• Exercise:
From the guide to monitoring MariaDB Galera Cluster, list every metric given under "Key Metrics for Galera Monitoring", along with the description that follows each one.

• Reading text:
_ _ _ _
MariaDB Galera Cluster Monitoring:

Implementing MariaDB Galera Cluster Observability: Complete Guide to Monitoring with Grafana and Prometheus for SRE Excellence



Introduction: Building a Bulletproof MariaDB SRE Ecosystem

In today’s data-driven landscape, MariaDB Galera Cluster observability is crucial for maintaining high-performance database operations. This comprehensive guide demonstrates how to implement a robust monitoring stack using Grafana and Prometheus to create a highly responsive MariaDB Database SRE ecosystem with proactive alerting capabilities.

Understanding MariaDB Galera Cluster Architecture

Galera Cluster Fundamentals

MariaDB Galera Cluster provides:

  • Synchronous Multi-Master Replication: All nodes are writable with automatic conflict resolution
  • Automatic Node Provisioning: New nodes automatically sync with the cluster
  • True Parallel Replication: Enhanced performance through parallel slave threads
  • Automatic Node Failover: Seamless failover without data loss

Key Metrics for Galera Monitoring

Essential metrics for Galera Cluster performance monitoring:

  • wsrep_cluster_size: Number of active cluster nodes
  • wsrep_cluster_status: Cluster operational status
  • wsrep_ready: Node readiness state
  • wsrep_local_state: Node synchronization status
  • wsrep_flow_control_paused: Flow control events indicating performance bottlenecks

Setting Up Prometheus for MariaDB Monitoring

Installing and Configuring Prometheus

# prometheus.yml
global:
  scrape_interval: 15s
  evaluation_interval: 15s

rule_files:
  - "mariadb_rules.yml"
  - "galera_rules.yml"

scrape_configs:
  - job_name: 'mariadb-galera'
    static_configs:
      - targets: 
          - 'mariadb-node1:9104'
          - 'mariadb-node2:9104'
          - 'mariadb-node3:9104'
    scrape_interval: 10s
    metrics_path: /metrics

alerting:
  alertmanagers:
    - static_configs:
        - targets:
          - alertmanager:9093

MariaDB Exporter Configuration

# Install mysqld_exporter
wget https://github.com/prometheus/mysqld_exporter/releases/download/v0.14.0/mysqld_exporter-0.14.0.linux-amd64.tar.gz
tar xvfz mysqld_exporter-0.14.0.linux-amd64.tar.gz
sudo mv mysqld_exporter-0.14.0.linux-amd64/mysqld_exporter /usr/local/bin/

# Create monitoring user
mysql -u root -p << EOF
CREATE USER 'prometheus'@'localhost' IDENTIFIED BY 'secure_password';
GRANT PROCESS, REPLICATION CLIENT, SELECT ON *.* TO 'prometheus'@'localhost';
FLUSH PRIVILEGES;
EOF

Exporter Service Configuration

# /etc/systemd/system/mysqld_exporter.service
[Unit]
Description=MariaDB Exporter
After=network.target

[Service]
Type=simple
Restart=always
User=prometheus
Environment=DATA_SOURCE_NAME="prometheus:secure_password@(localhost:3306)/"
_ _ _ _
• Supplied information:

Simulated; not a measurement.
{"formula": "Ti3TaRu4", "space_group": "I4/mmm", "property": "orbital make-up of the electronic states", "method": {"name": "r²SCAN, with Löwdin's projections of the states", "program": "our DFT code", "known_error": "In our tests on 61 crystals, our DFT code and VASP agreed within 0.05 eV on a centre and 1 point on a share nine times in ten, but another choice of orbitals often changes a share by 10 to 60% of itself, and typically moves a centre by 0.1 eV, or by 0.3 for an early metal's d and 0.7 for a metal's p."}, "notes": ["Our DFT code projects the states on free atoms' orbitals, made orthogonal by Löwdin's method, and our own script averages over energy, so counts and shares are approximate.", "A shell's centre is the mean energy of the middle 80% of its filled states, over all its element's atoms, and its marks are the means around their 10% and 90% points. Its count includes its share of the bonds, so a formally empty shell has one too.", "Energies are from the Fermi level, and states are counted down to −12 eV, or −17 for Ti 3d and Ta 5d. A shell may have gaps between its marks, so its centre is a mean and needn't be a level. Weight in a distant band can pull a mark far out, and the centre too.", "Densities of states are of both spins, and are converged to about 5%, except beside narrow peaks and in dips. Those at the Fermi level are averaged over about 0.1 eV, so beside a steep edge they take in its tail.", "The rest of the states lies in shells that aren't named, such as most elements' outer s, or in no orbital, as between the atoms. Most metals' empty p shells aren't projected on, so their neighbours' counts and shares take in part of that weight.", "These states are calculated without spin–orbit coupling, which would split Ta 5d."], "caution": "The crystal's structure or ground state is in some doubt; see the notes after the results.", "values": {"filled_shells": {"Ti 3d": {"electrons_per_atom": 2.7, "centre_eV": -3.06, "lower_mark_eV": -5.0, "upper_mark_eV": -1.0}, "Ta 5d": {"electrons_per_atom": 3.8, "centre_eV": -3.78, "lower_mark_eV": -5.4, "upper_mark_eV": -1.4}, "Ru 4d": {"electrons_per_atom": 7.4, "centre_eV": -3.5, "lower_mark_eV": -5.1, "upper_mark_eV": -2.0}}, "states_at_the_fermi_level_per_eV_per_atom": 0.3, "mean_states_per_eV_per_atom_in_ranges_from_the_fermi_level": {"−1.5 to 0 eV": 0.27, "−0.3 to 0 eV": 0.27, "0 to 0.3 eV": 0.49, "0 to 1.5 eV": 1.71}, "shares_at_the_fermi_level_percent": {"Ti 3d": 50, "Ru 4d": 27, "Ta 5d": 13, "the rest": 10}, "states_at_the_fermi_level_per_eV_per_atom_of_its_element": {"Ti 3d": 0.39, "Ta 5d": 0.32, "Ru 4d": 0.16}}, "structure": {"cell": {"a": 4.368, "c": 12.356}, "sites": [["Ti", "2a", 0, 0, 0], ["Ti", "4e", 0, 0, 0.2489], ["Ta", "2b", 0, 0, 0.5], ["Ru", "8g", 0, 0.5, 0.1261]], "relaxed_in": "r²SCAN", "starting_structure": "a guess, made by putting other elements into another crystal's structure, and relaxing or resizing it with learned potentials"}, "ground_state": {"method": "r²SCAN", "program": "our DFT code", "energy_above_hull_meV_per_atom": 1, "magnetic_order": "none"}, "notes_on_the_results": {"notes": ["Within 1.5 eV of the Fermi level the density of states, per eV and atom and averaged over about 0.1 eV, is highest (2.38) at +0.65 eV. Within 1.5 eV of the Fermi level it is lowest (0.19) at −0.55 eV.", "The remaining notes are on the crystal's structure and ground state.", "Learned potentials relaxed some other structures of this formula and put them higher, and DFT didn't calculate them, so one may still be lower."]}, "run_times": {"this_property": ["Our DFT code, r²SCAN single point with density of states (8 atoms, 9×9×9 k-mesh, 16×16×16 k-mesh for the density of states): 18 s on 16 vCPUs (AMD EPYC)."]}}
_ _ _ _
• Result of this task:
- wsrep_cluster_size: Number of active cluster nodes
- wsrep_cluster_status: Cluster operational status
- wsrep_ready: Node readiness state
- wsrep_local_state: Node synchronization status
- wsrep_flow_control_paused: Flow control events indicating performance bottlenecks